Re: 'legal' / 'important' and cascading order

Wolfgang Rieger writes:
 > The following example shows a problem connected with the use of
 > 'legal'or 'important' and the cascading order:
 > 
 > Example:
 > 
 > Rule 1:
 > 
 > spec1 { prop1 : value1 !important;
 > 	prop2 : value2; }
 > Rule 2:
 > 
 > spec2 { prop1 : value1;
 > 	prop2 : value2 !important; }

This is (like you said) equivalent to:

    spec1 { prop1 : value1 !important }
    spec1 { prop2 : value2 }
    spec2 { prop1 : value1 }
    spec2 { prop2 : value2 !important }

The way I would implement it is to store all rules sorted (or rather:
hashed) on property:

    property  head  rest    specificity  weight      source  values
    -------------------------------------------------------------
    prop1     ..  .- spec1  ...          !important  author  value1
              ..  |  spec2  ...          normal      author  value1
                  |
    prop2     ..  `- spec1  ...          normal      author  value2
              ..     spec2  ...          !important  author  value2

The vertical lines suggest that to save space the selectors can have
shared pointers. The `head' is the final part of the selector (the
element on which the property is set). The `rest' is the rest of the
selector (the parts before the element).

For each element encountered in the HTML source and for each property
that is examined for that element, the list of 5-tuples (head, rest of
selector, weight, source, value) will be traversed:

for each 5-tuple:

   0. if the head is unequal to the current HTML element, skip it
   1. if the weight is lower than the best match sofar, skip it
   2. if the source is lower (reader < author) than the best sofar, skip it
   3. if the specificity is lower than the best sofar, skip it
   4. otherwise, match the rest of the selector against the context
      if it matches, this becomes the best sofar.

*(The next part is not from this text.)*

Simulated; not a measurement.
{"material": "Ge/AlAs₀.₉₃₇₅P₀.₀₆₂₅ on GaAs(110)", "family": "junctions between semiconductors of different families", "design": {"substrate": "GaAs", "face": "110", "first": "Ge", "second": "AlAs0.9375P0.0625"}, "junction": "Ge/AlAs₀.₉₃₇₅P₀.₀₆₂₅ on GaAs(110)", "substrate": "GaAs", "face": "110", "method": "VASP. Each layer is strained to the substrate's lattice and relaxed in r²SCAN+rVV10. Its band edges are HSE06's, plus the shift that spin–orbit coupling gives the valence edge in r²SCAN. A superlattice of the two, relaxed in r²SCAN, lines them up. An alloy's conduction edge is the centre of its lowest unfolded valley. Its valence edge comes from the centre of its cell's three top levels, split again by the standard three-band formula, with its parents' calculated splitting under this strain and the cell's own strength of spin–orbit coupling.", "check_against_measurements": {"summary": "Against 14 measured junctions between families, the barrier for holes missed by 0.38 eV on average and by up to 0.75. Ten have germanium or its tin alloy as one side, six of them from one laboratory, and all ten steps came out too large in size. Only two join a III–V to a II–VI, and both came out about 0.2 eV too small. The other two, with silicon and copper chloride, came out 0.6 eV too small, and silicon-rich layers were left out of these rules after that was seen. Ten were measured on (001), where the offset depends on the interface's make-up, and all were calculated on (110). Barriers for electrons missed by 0.34 on average, their changes were no better than predicting none, and the gaps weren't scored.", "properties": {"barrier for holes": {"bar": "missed, with values 0.38 eV off on average against a bar of 0.34, though its error in a change is 0.17 where predicting no change has 0.49", "least_change_taken_as_resolved": "0.65 eV"}}, "failed": {"barrier for electrons": "an error in a change of 0.34 eV, against a bar of 0.17 and 0.33 for predicting no change"}}, "limits": "The atoms are at rest and the interfaces abrupt. Each layer is taken as coherent and uniform, whether or not it could be grown so. This method's gaps are mostly too small, by up to about 0.3 eV in cubic III–V compounds, 0.5 in cubic II–VI ones and 0.9 in ZnO, so it can close a narrow gap that is really open. Real interfaces between families mix and dope each other, which is left out. Against the centre of the top levels in cells of 256 atoms, in r²SCAN without spin–orbit coupling, an alloy's valence edge was mostly within 0.04 eV, but up to 0.12 too low in alloys of very unlike anions, whose highest, partly localised level lay up to 0.18 above it. The small cell also mixes the valleys, so the conduction edge can lie 0.3 eV above the cell's lowest level, and is then uncertain by about 0.1.", "definition": "A barrier is the step in energy that a carrier meets in passing from the first layer into the second, as the mean of the superlattice's two interfaces. For electrons it is the second layer's conduction edge less the first's, and for holes the first layer's valence edge less the second's.", "barriers_eV": {"HSE06": {"electrons": -0.019, "holes": 1.291}, "HSE06 with spin–orbit coupling": {"electrons": -0.019, "holes": 1.294}}, "alignment_as_calculated": "of type II, with electrons in the second layer and holes in the first, whose edges lie 0.69 eV apart, though its smaller barrier is near enough to zero for the method's error to change the type", "first_layer": {"material": "Ge", "cell": "four atoms", "unstrained_a_by_Vegards_law_A": 5.65, "mean_strain_in_plane_percent": 0.02, "strain_along_growth_axis_percent": 0.04, "mean_tensile_stress_in_plane_GPa": -0.0, "mean_bond_lengths_A": {"Ge–Ge": 2.447}, "band_gap_eV": {"HSE06": 0.806, "HSE06 with spin–orbit coupling": 0.711}, "HSE06_valleys_above_conduction_edge_eV": {"L": [0.0, 0.0, -0.0, -0.0], "Γ": [0.08], "Δ": [0.24, 0.24, 0.24], "X": [0.44, 0.44, 0.44]}, "r2SCAN_splitting_of_top_two_valence_bands_eV": 0.002, "structure_before_relaxing": {"cell_A": [[3.996, 0.0, 0.0], [0.0, 5.651, 0.0], [0.0, 0.0, 3.995]], "symbols": ["Ge", "Ge", "Ge", "Ge"], "positions_A": [[0.0, 0.0, 0.999], [0.0, 1.413, 2.996], [1.998, 2.826, 2.996], [1.998, 4.238, 0.999]]}, "structure_after_relaxing": {"cell_A": [[3.996, 0.0, 0.0], [0.0, 5.651, 0.0], [0.0, 0.0, 3.997]], "symbols": ["Ge", "Ge", "Ge", "Ge"], "positions_A": [[0.0, 0.0, 0.999], [-0.0, 1.413, 2.998], [1.998, 2.826, 2.998], [1.998, 4.238, 0.999]]}}, "second_layer": {"material": "AlAs0.9375P0.0625", "cell": "one special quasirandom structure of 32 atoms", "unstrained_a_by_Vegards_law_A": 5.653, "mean_strain_in_plane_percent": -0.04, "strain_along_growth_axis_percent": 0.01, "mean_tensile_stress_in_plane_GPa": -0.1, "mean_bond_lengths_A": {"Al–As": 2.451, "Al–P": 2.391}, "band_gap_eV": {"HSE06": 2.078, "HSE06 with spin–orbit coupling": 1.986}, "HSE06_valleys_above_conduction_edge_eV": {"X": [0.0, 0.0, 0.0], "Δ": [0.15, 0.15, 0.15], "L": [0.85, 0.85, 0.85, 0.85], "Γ": [0.89]}, "splitting_of_top_two_valence_bands_from_its_parents_under_this_strain_eV": 0.003, "small_cells_own_highest_level_above_the_valence_edge_eV": -0.0, "structure_before_relaxing": {"cell_A": [[7.992, 0.0, 0.0], [0.0, 11.302, 0.0], [0.0, 0.0, 7.996]], "symbols": ["Al", "As", "Al", "As", "Al", "As", "Al", "As", "Al", "As", "Al", "As", "Al", "As", "Al", "As", "Al", "As", "Al", "As", "Al", "As", "Al", "As", "Al", "As", "Al", "As", "Al", "As", "Al", "P"], "positions_A": [[0.0, 0.0, 1.0], [0.0, 1.413, 2.999], [1.998, 2.826, 2.999], [1.998, 4.238, 1.0], [0.0, 0.0, 4.998], [0.0, 1.413, 6.997], [1.998, 2.826, 6.997], [1.998, 4.238, 4.998], [0.0, 5.651, 1.0], [0.0, 7.064, 2.999], [1.998, 8.476, 2.999], [1.998, 9.889, 1.0], [0.0, 5.651, 4.998], [0.0, 7.064, 6.997], [1.998, 8.476, 6.997], [1.998, 9.889, 4.998], [3.996, 0.0, 1.0], [3.996, 1.413, 2.999], [5.994, 2.826, 2.999], [5.994, 4.238, 1.0], [3.996, 0.0, 4.998], [3.996, 1.413, 6.997], [5.994, 2.826, 6.997], [5.994, 4.238, 4.998], [3.996, 5.651, 1.0], [3.996, 7.064, 2.999], [5.994, 8.476, 2.999], [5.994, 9.889, 1.0], [3.996, 5.651, 4.998], [3.996, 7.064, 6.997], [5.994, 8.476, 6.997], [5.994, 9.889, 4.998]]}, "structure_after_relaxing": {"cell_A": [[7.992, 0.0, 0.0], [0.0, 11.302, 0.0], [0.0, 0.0, 7.995]], "symbols": ["Al", "As", "Al", "As", "Al", "As", "Al", "As", "Al", "As", "Al", "As", "Al", "As", "Al", "As", "Al", "As", "Al", "As", "Al", "As", "Al", "As", "Al", "As", "Al", "As", "Al", "As", "Al", "P"], "positions_A": [[-0.003, -0.0, 0.999], [-0.007, 1.399, 3.007], [1.998, 2.814, 3.005], [1.998, 4.238, 0.999], [-0.043, -0.037, 4.997], [-0.007, 1.399, 6.987], [1.998, 2.814, 6.989], [1.998, 4.238, 4.997], [-0.006, 5.663, 0.999], [-0.009, 7.077, 3.005], [1.998, 8.477, 3.001], [1.998, 9.889, 0.999], [0.0, 5.653, 4.997], [-0.009, 7.077, 6.989], [1.998, 8.477, 6.993], [1.998, 9.892, 4.997], [3.999, -0.0, 0.999], [4.003, 1.399, 3.007], [5.994, 2.823, 2.998], [5.994, 4.239, 0.999], [4.039, -0.037, 4.997], [4.003, 1.399, 6.987], [5.994, 2.823, 6.996], [5.994, 4.238, 4.997], [4.002, 5.663, 0.999], [4.005, 7.077, 3.005], [5.994, 8.513, 3.041], [5.994, 9.886, 0.999], [3.996, 5.653, 4.997], [4.005, 7.077, 6.989], [5.994, 8.513, 6.953], [5.994, 9.889, 4.997]]}}, "superlattice_before_relaxing": {"cell_A": [[7.992, 0.0, 0.0], [0.0, 11.302, 0.0], [0.0, 0.0, 31.978]], "symbols": ["Ge", "Ge", "Ge", "Ge", "Ge", "Ge", "Ge", "Ge", "Ge", "Ge", "Ge", "Ge", "Ge", "Ge", "Ge", "Ge", "Ge", "Ge", "Ge", "Ge", "Ge", "Ge", "Ge", "Ge", "Ge", "Ge", "Ge", "Ge", "Ge", "Ge", "Ge", "Ge", "Ge", "Ge", "Ge", "Ge", "Ge", "Ge", "Ge", "Ge", "Ge", "Ge", "Ge", "Ge", "Ge", "Ge", "Ge", "Ge", "Ge", "Ge", "Ge", "Ge", "Ge", "Ge", "Ge", "Ge", "Ge", "Ge", "Ge", "Ge", "Ge", "Ge", "Ge", "Ge", "Al", "As", "Al", "As", "Al", "As", "Al", "As", "Al", "As", "Al", "As", "Al", "As", "Al", "As", "Al", "As", "Al", "As", "Al", "As", "Al", "As", "Al", "As", "Al", "As", "Al", "As", "Al", "P", "Al", "As", "Al", "As", "Al", "As", "Al", "As", "Al", "As", "Al", "As", "Al", "As", "Al", "As", "Al", "As", "Al", "As", "Al", "As", "Al", "As", "Al", "As", "Al", "As", "Al", "As", "Al", "P"], "positions_A": [[0.0, 0.0, 0.999], [0.0, 1.413, 2.998], [1.998, 2.826, 2.998], [1.998, 4.238, 0.999], [0.0, 0.0, 4.996], [0.0, 1.413, 6.994], [1.998, 2.826, 6.994], [1.998, 4.238, 4.996], [0.0, 0.0, 8.993], [0.0, 1.413, 10.991], [1.998, 2.826, 10.991], [1.998, 4.238, 8.993], [0.0, 0.0, 12.99], [0.0, 1.413, 14.988], [1.998, 2.826, 14.988], [1.998, 4.238, 12.99], [0.0, 5.651, 0.999], [0.0, 7.064, 2.998], [1.998, 8.477, 2.998], [1.998, 9.889, 0.999], [0.0, 5.651, 4.996], [0.0, 7.064, 6.994], [1.998, 8.477, 6.994], [1.998, 9.889, 4.996], [0.0, 5.651, 8.993], [0.0, 7.064, 10.991], [1.998, 8.477, 10.991], [1.998, 9.889, 8.993], [0.0, 5.651, 12.99], [0.0, 7.064, 14.988], [1.998, 8.477, 14.988], [1.998, 9.889, 12.99], [3.996, 0.0, 0.999], [3.996, 1.413, 2.998], [5.994, 2.826, 2.998], [5.994, 4.238, 0.999], [3.996, 0.0, 4.996], [3.996, 1.413, 6.994], [5.994, 2.826, 6.994], [5.994, 4.238, 4.996], [3.996, 0.0, 8.993], [3.996, 1.413, 10.991], [5.994, 2.826, 10.991], [5.994, 4.238, 8.993], [3.996, 0.0, 12.99], [3.996, 1.413, 14.988], [5.994, 2.826, 14.988], [5.994, 4.238, 12.99], [3.996, 5.651, 0.999], [3.996, 7.064, 2.998], [5.994, 8.477, 2.998], [5.994, 9.889, 0.999], [3.996, 5.651, 4.996], [3.996, 7.064, 6.994], [5.994, 8.477, 6.994], [5.994, 9.889, 4.996], [3.996, 5.651, 8.993], [3.996, 7.064, 10.991], [5.994, 8.477, 10.991], [5.994, 9.889, 8.993], [3.996, 5.651, 12.99], [3.996, 7.064, 14.988], [5.994, 8.477, 14.988], [5.994, 9.889, 12.99], [7.989, 11.302, 16.987], [7.985, 1.399, 18.994], [1.998, 2.814, 18.992], [1.998, 4.238, 16.987], [7.949, 11.265, 20.984], [7.985, 1.399, 22.974], [1.998, 2.814, 22.977], [1.998, 4.238, 20.984], [7.985, 5.663, 16.987], [7.983, 7.077, 18.992], [1.998, 8.477, 18.988], [1.998, 9.889, 16.987], [0.0, 5.653, 20.984], [7.983, 7.077, 22.976], [1.998, 8.477, 22.98], [1.998, 9.892, 20.984], [3.999, 11.302, 16.987], [4.003, 1.399, 18.994], [5.994, 2.823, 18.986], [5.994, 4.239, 16.987], [4.039, 11.265, 20.984], [4.003, 1.399, 22.974], [5.994, 2.823, 22.983], [5.994, 4.238, 20.984], [4.002, 5.663, 16.987], [4.005, 7.077, 18.992], [5.994, 8.513, 19.028], [5.994, 9.886, 16.987], [3.996, 5.653, 20.984], [4.005, 7.077, 22.976], [5.994, 8.513, 22.94], [5.994, 9.889, 20.984], [7.989, 11.302, 24.982], [7.985, 1.399, 26.99], [1.998, 2.814, 26.987], [1.998, 4.238, 24.982], [7.949, 11.265, 28.979], [7.985, 1.399, 30.969], [1.998, 2.814, 30.972], [1.998, 4.238, 28.979], [7.985, 5.663, 24.982], [7.983, 7.077, 26.987], [1.998, 8.477, 26.983], [1.998, 9.889, 24.982], [0.0, 5.653, 28.979], [7.983, 7.077, 30.971], [1.998, 8.477, 30.975], [1.998, 9.892, 28.979], [3.999, 11.302, 24.982], [4.003, 1.399, 26.99], [5.994, 2.823, 26.981], [5.994, 4.239, 24.982], [4.039, 11.265, 28.979], [4.003, 1.399, 30.969], [5.994, 2.823, 30.978], [5.994, 4.238, 28.979], [4.002, 5.663, 24.982], [4.005, 7.077, 26.987], [5.994, 8.513, 27.023], [5.994, 9.886, 24.982], [3.996, 5.653, 28.979], [4.005, 7.077, 30.971], [5.994, 8.513, 30.936], [5.994, 9.889, 28.979]]}, "superlattice_after_relaxing": {"cell_A": [[7.992, 0.0, 0.0], [0.0, 11.302, 0.0], [0.0, 0.0, 31.978]], "symbols": ["Ge", "Ge", "Ge", "Ge", "Ge", "Ge", "Ge", "Ge", "Ge", "Ge", "Ge", "Ge", "Ge", "Ge", "Ge", "Ge", "Ge", "Ge", "Ge", "Ge", "Ge", "Ge", "Ge", "Ge", "Ge", "Ge", "Ge", "Ge", "Ge", "Ge", "Ge", "Ge", "Ge", "Ge", "Ge", "Ge", "Ge", "Ge", "Ge", "Ge", "Ge", "Ge", "Ge", "Ge", "Ge", "Ge", "Ge", "Ge", "Ge", "Ge", "Ge", "Ge", "Ge", "Ge", "Ge", "Ge", "Ge", "Ge", "Ge", "Ge", "Ge", "Ge", "Ge", "Ge", "Al", "As", "Al", "As", "Al", "As", "Al", "As", "Al", "As", "Al", "As", "Al", "As", "Al", "As", "Al", "As", "Al", "As", "Al", "As", "Al", "As", "Al", "As", "Al", "As", "Al", "As", "Al", "P", "Al", "As", "Al", "As", "Al", "As", "Al", "As", "Al", "As", "Al", "As", "Al", "As", "Al", "As", "Al", "As", "Al", "As", "Al", "As", "Al", "As", "Al", "As", "Al", "As", "Al", "As", "Al", "P"], "positions_A": [[-0.001, 0.02, 1.05], [0.001, 1.517, 2.989], [1.998, 2.933, 2.997], [1.998, 4.262, 0.945], [0.0, 0.089, 4.983], [-0.0, 1.499, 6.986], [1.998, 2.913, 7.0], [1.998, 4.326, 5.003], [0.0, 0.088, 8.985], [-0.0, 1.5, 10.982], [1.998, 2.914, 11.001], [1.998, 4.325, 8.999], [0.0, 0.103, 12.984], [0.001, 1.442, 15.025], [1.998, 2.854, 14.944], [1.998, 4.341, 12.997], [-0.003, 5.677, 1.039], [0.001, 7.162, 2.988], [1.998, 8.577, 3.003], [1.998, 9.914, 0.962], [-0.0, 5.739, 4.985], [-0.0, 7.151, 6.985], [1.998, 8.565, 7.001], [1.998, 9.976, 5.004], [-0.0, 5.739, 8.985], [-0.0, 7.152, 10.982], [1.998, 8.565, 11.0], [1.998, 9.976, 8.999], [-0.0, 5.754, 12.983], [0.002, 7.087, 15.028], [1.998, 8.498, 14.938], [1.998, 9.991, 12.995], [3.997, 0.02, 1.05], [3.995, 1.517, 2.989], [5.994, 2.929, 3.003], [5.994, 4.264, 0.96], [3.995, 0.089, 4.983], [3.996, 1.499, 6.986], [5.994, 2.913, 7.001], [5.994, 4.326, 5.005], [3.996, 0.088, 8.985], [3.996, 1.5, 10.982], [5.994, 2.914, 11.0], [5.994, 4.325, 8.999], [3.995, 0.103, 12.984], [3.995, 1.442, 15.025], [5.994, 2.849, 14.937], [5.994, 4.341, 12.994], [3.999, 5.677, 1.039], [3.995, 7.162, 2.988], [5.994, 8.574, 2.989], [5.994, 9.914, 0.945], [3.996, 5.739, 4.985], [3.996, 7.151, 6.985], [5.994, 8.566, 6.996], [5.994, 9.976, 4.994], [3.996, 5.739, 8.985], [3.996, 7.152, 10.982], [5.994, 8.566, 11.004], [5.994, 9.976, 8.999], [3.996, 5.754, 12.983], [3.994, 7.087, 15.028], [5.994, 8.496, 14.952], [5.994, 9.99, 13.004], [7.991, 11.26, 16.987], [7.984, 1.311, 19.026], [1.998, 2.715, 19.006], [1.998, 4.18, 17.028], [7.949, 11.182, 21.006], [7.985, 1.322, 22.987], [1.998, 2.734, 22.974], [1.998, 4.157, 20.984], [7.989, 5.613, 16.998], [7.982, 6.994, 19.024], [1.998, 8.385, 18.996], [1.998, 9.834, 17.009], [0.0, 5.57, 21.004], [7.983, 6.996, 22.989], [1.998, 8.396, 22.978], [1.998, 9.812, 20.984], [3.997, 11.26, 16.987], [4.004, 1.311, 19.026], [5.994, 2.729, 18.992], [5.994, 4.182, 17.011], [4.039, 11.182, 21.006], [4.002, 1.322, 22.987], [5.994, 2.743, 22.979], [5.994, 4.158, 20.982], [3.998, 5.613, 16.998], [4.006, 6.994, 19.024], [5.994, 8.425, 19.049], [5.994, 9.835, 17.027], [3.996, 5.57, 21.004], [4.004, 6.996, 22.989], [5.994, 8.429, 22.943], [5.994, 9.809, 20.996], [7.989, 11.221, 24.987], [7.986, 1.321, 26.992], [1.998, 2.732, 26.968], [1.998, 4.159, 24.972], [7.948, 11.172, 28.972], [7.984, 1.339, 30.946], [1.998, 2.763, 30.965], [1.998, 4.152, 28.95], [7.986, 5.58, 24.987], [7.983, 6.995, 26.989], [1.998, 8.394, 26.966], [1.998, 9.81, 24.972], [-0.0, 5.56, 28.973], [7.983, 7.021, 30.946], [1.998, 8.433, 30.974], [1.998, 9.807, 28.951], [3.998, 11.221, 24.987], [4.002, 1.321, 26.992], [5.994, 2.741, 26.963], [5.994, 4.16, 24.972], [4.039, 11.172, 28.972], [4.004, 1.339, 30.946], [5.994, 2.777, 30.978], [5.994, 4.152, 28.953], [4.002, 5.58, 24.987], [4.004, 6.995, 26.989], [5.994, 8.428, 27.002], [5.994, 9.808, 24.973], [3.996, 5.56, 28.973], [4.004, 7.021, 30.946], [5.994, 8.473, 30.92], [5.994, 9.805, 28.94]]}, "run_times": ["r²SCAN+rVV10 relaxation of a strained layer in VASP, 2 runs (4 to 32 atoms): 121 to 676 s each on 16 vCPUs (AMD EPYC).", "r²SCAN and HSE06 levels of a strained layer in VASP, 2 runs (4 to 32 atoms): 413 to 431 s each on 16 vCPUs (AMD EPYC).", "r²SCAN levels of a strained layer, without and with spin–orbit coupling, in VASP, 2 runs (4 to 32 atoms): 45 to 351 s each on 16 vCPUs (AMD EPYC).", "r²SCAN relaxation of the superlattice in VASP (128 atoms): 1,354 s on 60 vCPUs (AMD EPYC)."]}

There isn't much you can do to speed this up. 0, 1, 2, and 3 are
simple integer comparisons, 4 is the expensive part. Trying to sort by
weight, source and specifity may help avoid unnecessary steps 4, but
could easily cost more than it wins. (Unless you expect that selectors
will be long. We expect most of them to be short: one or two simple
selectors.)

However, see below for another way to avoid doing 4 too often.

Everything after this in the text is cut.